Learning-Deep-Learning

Can We Trust You? On Calibration of a Probabilistic Object Detector for Autonomous Driving

November 2019

tl;dr: Calibration of the network for a probabilistic object detector

Overall impression

The paper extends previous works in the probabilistic lidar detector and its successor. It is based on the work of Pixor.

Calibration: a probabilistic object detector should predict uncertainties that match the natural frequency of correct predictions. 90% of the predictions with 0.9 score from a calibrated detector should be correct. Humans have intuitive notion of probability in a frequentist sense. –> cf accurate uncertainty via calibrated regression and calib uncertainties in object detection.

A calibrated regression is a bit harder to interpret. P(gt < F^{-1}(p)) = p. F^{-1} = F_q is the inverse function of CDF, the quantile function.

Unreliable uncertainty estimation in object detectors can lead to wrong decision makings in autonomous driving (e.g. at planning stage).

The paper also has a very good way to visualize uncertainty in 2D object detector.

Key ideas

This paper adds aleatoric uncertainty for each regression target based on Pixor.
Calibration of classifiers
- Empirical = P(label = 1 pred = p) = I(label = 1 and pred = p) / I (pred = p) = p = Theoretical
- Bin prediction scores, and count empirical ones to plot the calibration plot
Calibration of Regression
- Empirical = P(label < F_q (p)) = I(label < F_q(p)) / N = p = Theoretical
ECE (expected calibration error) is the weighted area of calibration plot and the diagonal line, N_m is the number of samples in the m-th interval. –> see calibration of modern NN.

\[ECE = \sum_i^M \frac{N_m}{N}|p^m - \hat{p^m}|\]

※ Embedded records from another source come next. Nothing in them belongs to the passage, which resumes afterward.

Te19 0.00184 0.00104 0.00176
Te20 0.00375 -0.00324 0.00440
Te21 -0.00040 0.00029 0.00089
Te22 0.00114 0.00034 -0.00146
Te23 -0.00187 0.00039 -0.00339
Te24 0.00013 0.00024 0.00373
Ta1 -0.00075 0.00029 0.00033
Ta2 -0.00180 -0.00329 -0.00724
Ta3 -0.00032 0.00086 0.00144
Ta4 0.00206 -0.00126 0.00171
Ta5 0.00226 -0.00459 -0.00610
Ta6 -0.00003 -0.00057 -0.00009

Al8 moved by -0.00104 -0.00186 0.01485
N1 0.00185 0.00131 0.00019
N2 0.00106 -0.00008 0.00261
N3 -0.00311 -0.00043 0.00059
N4 0.00083 0.08585 0.16725
Al1 0.00006 -0.00063 0.00104
Al2 -0.00045 0.00071 -0.00004
Al3 -0.00326 -0.00564 -0.00580
Al4 -0.00013 0.01516 -0.01607
Al5 0.00033 -0.00041 -0.00128
Al6 -0.00002 -0.00069 0.00004
Al7 0.00050 0.00123 -0.00023
Al8 0.00492 -0.09330 -0.21698
Al9 -0.00030 -0.00008 -0.00524
Al10 -0.00031 0.00303 0.02541
Te1 -0.00448 0.01017 0.01261
Te2 0.00138 -0.00299 0.00015
Te3 -0.00007 0.00203 -0.00211
Te4 0.00097 0.00059 0.00134
Te5 0.00059 -0.00084 0.00188
Te6 -0.00008 0.00055 0.00005
Te7 0.00139 -0.00019 -0.00276
Te8 -0.00084 -0.02184 0.02609
Te9 -0.00015 -0.00121 0.00088
Te10 0.00048 0.00173 -0.00260
Te11 -0.00162 0.00465 -0.00021
Te12 0.00185 -0.00375 0.00201
Te13 0.00105 0.00705 0.01046
Te14 0.00005 -0.00412 0.00041
Te15 -0.00113 0.00203 -0.00031
Te16 -0.00015 -0.00146 0.00073
Te17 0.00024 -0.00059 0.00078
Te18 -0.00166 0.00150 0.00117
Te19 -0.00137 -0.00091 -0.00217
Te20 0.00099 -0.00183 0.00475
Te21 -0.00050 0.00001 0.00053
Te22 0.00055 0.00070 -0.00083
Te23 0.00102 0.00503 -0.00552
Te24 -0.00273 -0.00402 0.00340
Ta1 -0.00058 0.00134 -0.00007
Ta2 -0.00348 0.00098 -0.00245
Ta3 -0.00001 0.00118 0.00272
Ta4 0.00208 -0.00168 -0.00117
Ta5 0.00384 -0.00009 -0.00304
Ta6 0.00038 -0.00003 0.00178

Al8 moved by 0.00104 0.00186 -0.01485
N1 0.00017 0.00002 -0.00228
N2 -0.00135 -0.00102 -0.00404
N3 -0.00051 -0.00146 -0.00284
N4 -0.00105 -0.07758 -0.15897
Al1 -0.00013 0.00066 -0.00098
Al2 -0.00016 -0.00281 -0.00059
Al3 0.00099 0.00681 0.00679
Al4 -0.00002 -0.01722 0.01563
Al5 0.00019 0.00051 -0.00185
Al6 -0.00002 -0.00110 -0.00065
Al7 0.00007 -0.00327 0.00029
Al8 -0.00441 0.08523 0.20994
Al9 0.00023 -0.00185 0.00525
Al10 0.00150 -0.00132 -0.02726
Te1 0.00712 -0.00791 -0.01051
Te2 0.00124 -0.00203 0.00070
Te3 0.00049 0.00184 0.00008
Te4 0.00100 0.00029 0.00110
Te5 0.00063 -0.00201 -0.00242
Te6 -0.00042 0.00041 -0.00013
Te7 -0.00069 0.00222 0.00030
Te8 0.00236 0.02028 -0.01995
Te9 -0.00014 -0.00123 0.00174
Te10 0.00060 0.00099 -0.00311
Te11 -0.00035 0.00431 -0.00260
Te12 -0.00153 0.00262 -0.00115
Te13 -0.00211 -0.00524 -0.01062
Te14 -0.00014 -0.00290 0.00083
Te15 -0.00110 0.00129 -0.00343
Te16 0.00024 -0.00161 0.00126
Te17 -0.00028 -0.00135 -0.00008
Te18 -0.00182 0.00085 0.00073
Te19 0.00162 0.00226 0.00077
Te20 -0.00285 -0.00155 -0.00129
Te21 -0.00043 0.00008 0.00063
Te22 0.00139 0.00247 0.00064
Te23 -0.00339 -0.00022 0.00026
Te24 0.00099 0.00259 0.00008
Ta1 -0.00081 0.00088 -0.00019
Ta2 0.00212 -0.00158 0.00161
Ta3 0.00010 0.00193 0.00108
Ta4 0.00217 0.00027 0.00125
Ta5 -0.00163 -0.00354 0.00439
Ta6 0.00012 0.00001 -0.00043

Al9 moved by 0.01500 0.00004 -0.00001
N1 0.00118 0.00059 -0.00099
N2 0.01813 0.02462 -0.01155
N3 -0.00187 -0.00115 -0.00087
N4 -0.00601 0.00129 -0.00097
Al1 0.00011 -0.00020 -0.00005
Al2 -0.00080 -0.00209 0.00988
Al3 -0.00183 0.00298 0.00118
Al4 0.02404 0.00094 0.00003
Al5 -0.00178 0.00125 -0.00368
Al6 -0.00019 -0.00092 -0.00047
Al7 0.00017 0.00018 -0.01226
Al8 0.00156 -0.00061 0.00037
Al9 -0.10282 -0.03196 0.02163
Al10 0.00215 0.00034 -0.00011
Te1 0.00096 0.00116 0.00101
Te2 0.00006 -0.00251 0.00078
Te3 -0.00027 0.00243 -0.00198
Te4 0.00108 0.00057 0.00126
Te5 0.00065 -0.00142 -0.00022
Te6 -0.00027 0.00040 0.00009
Te7 0.00075 0.00209 -0.00187
Te8 0.00142 -0.00068 -0.00050
Te9 -0.00022 -0.00095 0.00159
Te10 0.00031 0.00129 -0.00254
Te11 -0.00211 0.00334 -0.00082
Te12 0.02712 0.02809 0.00942
Te13 -0.00053 0.00050 -0.00069
Te14 0.00076 -0.00335 0.00093
Te15 -0.00083 0.00187 -0.00231
Te16 0.00005 -0.00150 0.00099
Te17 -0.00013 -0.00103 0.00010
Te18 -0.00181 0.00116 0.00069
Te19 -0.00019 -0.00096 0.00038
Te20 0.01125 -0.00376 -0.00726
Te21 -0.00047 -0.00006 0.00027
Te22 0.00125 0.00181 -0.00001
Te23 -0.00154 0.00251 -0.00260
Te24 0.02893 -0.02601 -0.00145
Ta1 -0.00085 0.00128 -0.00006
Ta2 -0.00067 -0.00062 -0.00008
Ta3 -0.00057 0.00150 0.00163
Ta4 0.00188 -0.00053 0.00004
Ta5 0.00122 -0.00188 0.00062
Ta6 0.00073 -0.00001 0.00044

Al9 moved by -0.01500 -0.00004 0.00001
N1 0.00084 0.00074 -0.00110
N2 -0.01787 -0.02376 0.00925
N3 -0.00175 -0.00074 -0.00137
N4 0.00536 -0.00064 0.00039
Al1 -0.00018 0.00019 0.00013
Al2 0.00020 -0.00002 -0.01048
Al3 -0.00043 -0.00173 -0.00011
Al4 -0.02411 -0.00267 -0.00043
Al5 0.00231 -0.00113 0.00052
Al6 0.00016 -0.00088 -0.00014
Al7 0.00038 -0.00222 0.01236
Al8 -0.00062 0.00222 0.00110
Al9 0.10304 0.02484 -0.02220
Al10 -0.00098 0.00108 -0.00199
Te1 0.00193 0.00086 0.00084
Te2 0.00257 -0.00250 0.00008
Te3 0.00069 0.00141 -0.00005
Te4 0.00091 0.00032 0.00118
Te5 0.00057 -0.00145 -0.00033
Te6 -0.00023 0.00057 -0.00017
Te7 -0.00002 -0.00004 -0.00060
Te8 0.00027 -0.00242 0.00743
Te9 -0.00007 -0.00150 0.00102
Te10 0.00078 0.00144 -0.00315
Te11 0.00016 0.00560 -0.00196
Te12 -0.02580 -0.02774 -0.00788
Te13 -0.00085 0.00100 0.00032
Te14 -0.00085 -0.00367 0.00027
Te15 -0.00141 0.00142 -0.00144
Te16 0.00004 -0.00158 0.00100
Te17 0.00008 -0.00091 0.00060
Te18 -0.00167 0.00119 0.00121
Te19 0.00042 0.00233 -0.00180
Te20 -0.01334 0.00040 0.01085
Te21 -0.00047 0.00015 0.00089
Te22 0.00070 0.00137 -0.00018
Te23 -0.00086 0.00225 -0.00255
Te24 -0.03245 0.02618 0.00559
Ta1 -0.00053 0.00100 -0.00020
Ta2 -0.00072 0.00005 -0.00075
Ta3 0.00065 0.00160 0.00216
Ta4 0.00238 -0.00087 0.00004
Ta5 0.00102 -0.00173 0.00072
Ta6 -0.00023 -0.00001 0.00093

Al9 moved by -0.00106 0.01496 0.00009
N1 0.00107 0.00059 -0.00193
N2 0.02162 0.21123 -0.08858
N3 -0.00180 -0.00107 -0.00177
N4 0.00189 0.00667 0.00020
Al1 -0.00010 0.00015 0.00009
Al2 -0.00203 -0.00517 0.00946
Al3 -0.00021 0.02781 0.00421
Al4 -0.00187 -0.01894 -0.00705
Al5 0.00110 0.00686 -0.02068
Al6 0.00007 -0.00067 -0.00017
Al7 0.00160 -0.00522 0.01001
Al8 -0.00017 -0.00004 0.00148
Al9 -0.01869 -0.30652 0.07835
Al10 -0.00039 0.00068 -0.00146
Te1 -0.00010 -0.00157 -0.00227
Te2 0.00127 -0.00218 -0.00464
Te3 0.00048 0.00171 -0.00079
Te4 0.00095 0.00048 0.00100
Te5 0.00060 -0.00106 -0.00037
Te6 -0.00011 0.00035 -0.00024
Te7 0.00261 0.00351 0.00088
Te8 0.00034 0.00050 0.00562
Te9 -0.00015 -0.00154 0.00098
Te10 0.00047 0.00193 -0.00342
Te11 -0.00050 0.00294 -0.00046
Te12 0.02948 0.03748 0.01038
Te13 0.00043 -0.00135 -0.00278
Te14 0.00006 -0.00333 -0.00225
Te15 -0.00127 0.00219 -0.00120
Te16 -0.00003 -0.00191 0.00085
Te17 0.00011 -0.00040 0.00045
Te18 -0.00182 0.00063 0.00096
Te19 -0.00215 0.00358 0.00164
Te20 -0.00246 0.00331 -0.00076
Te21 -0.00052 -0.00015 0.00022
Te22 0.00115 0.00103 -0.00040
Te23 -0.00142 0.00283 -0.00238
Te24 -0.03169 0.03457 0.00796
Ta1 -0.00086 0.00114 -0.00067
Ta2 -0.00130 0.00017 0.00171
Ta3 -0.00019 0.00144 0.00380
Ta4 0.00235 -0.00092 -0.00050
Ta5 0.00175 -0.00185 0.00238
Ta6 0.00041 0.00012 0.00212

Al9 moved by 0.00106 -0.01496 -0.00009
N1 0.00095 0.00074 -0.00015
N2 -0.02436 -0.22805 0.09611
N3 -0.00182 -0.00082 -0.00047
N4 -0.00252 -0.00607 -0.00075
Al1 0.00003 -0.00015 -0.00002
Al2 0.00141 0.00310 -0.01010
Al3 -0.00214 -0.02698 -0.00297
Al4 0.00167 0.01713 0.00660
Al5 -0.00062 -0.00690 0.01758
Al6 -0.00010 -0.00113 -0.00044
Al7 -0.00102 0.00321 -0.00996
Al8 0.00111 0.00170 0.00003
Al9 0.02143 0.31922 -0.08901
Al10 0.00156 0.00073 -0.00070
Te1 0.00301 0.00362 0.00412
Te2 0.00135 -0.00284 0.00550
Te3 -0.00007 0.00213 -0.00126
Te4 0.00103 0.00041 0.00144
Te5 0.00062 -0.00181 -0.00017
Te6 -0.00039 0.00061 0.00016
Te7 -0.00191 -0.00146 -0.00338
Te8 0.00125 -0.00357 0.00130
Te9 -0.00014 -0.00091 0.00162
Te10 0.00061 0.00081 -0.00228
Te11 -0.00142 0.00597 -0.00231
Te12 -0.02790 -0.03775 -0.00890
Te13 -0.00182 0.00287 0.00244
Te14 -0.00015 -0.00369 0.00349
Te15 -0.00098 0.00108 -0.00256
Te16 0.00012 -0.00117 0.00113
Te17 -0.00015 -0.00154 0.00026
Te18 -0.00167 0.00173 0.00095
Te19 0.00241 -0.00220 -0.00309
Te20 0.00052 -0.00677 0.00477
Te21 -0.00042 0.00025 0.00094
Te22 0.00080 0.00216 0.00023
Te23 -0.00099 0.00193 -0.00277
Te24 0.02854 -0.03527 -0.00400
Ta1 -0.00053 0.00114 0.00042
Ta2 -0.00009 -0.00074 -0.00255
Ta3 0.00027 0.00167 -0.00002
Ta4 0.00190 -0.00048 0.00059
Ta5 0.00049 -0.00176 -0.00105
Ta6 0.00009 -0.00014 -0.00078

Al9 moved by -0.00104 -0.00186 0.01485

Isotonic regression (保序回归)
- During test time, the object detector produced an uncalibrated uncertainty, then corrected by the recalib model g(). In practice, we build a recalib dataset from validation data.
- Post-processing, does not guarantee recalibration of individual prediction (only by bins).
- It changes probability distribution, Gaussian –> Non-Gaussian
- Depends on the recalibration dataset.
Temperature scaling
- One temperature per regressor (6 in total) to optimize the NLL score on recalibration dataset.
- Same distribution
- Works best with only a tiny amount of data (0.5% of entire validation dataset)
Calibration loss
- loss between calculated $\sigma$ and regressed one $L_{calib} = |\sigma - (pred - gt)|$
- Same distribution
After recalibration, the confidence intervals are larger such that they fully cover the gt.
Generalization to new dataset requires a tiny amount of data (~1%) to generalize (from KITTI to nuScenes).

Technical details

Achieving higher detection does not guarantee better uncertainty estimation
Higher detection accuracy when trained with calibration loss

Notes

The idea of proposing one bbox per pixel/point seems to have come from the PIXOR paper. Cf LaserNet and Point RCNN.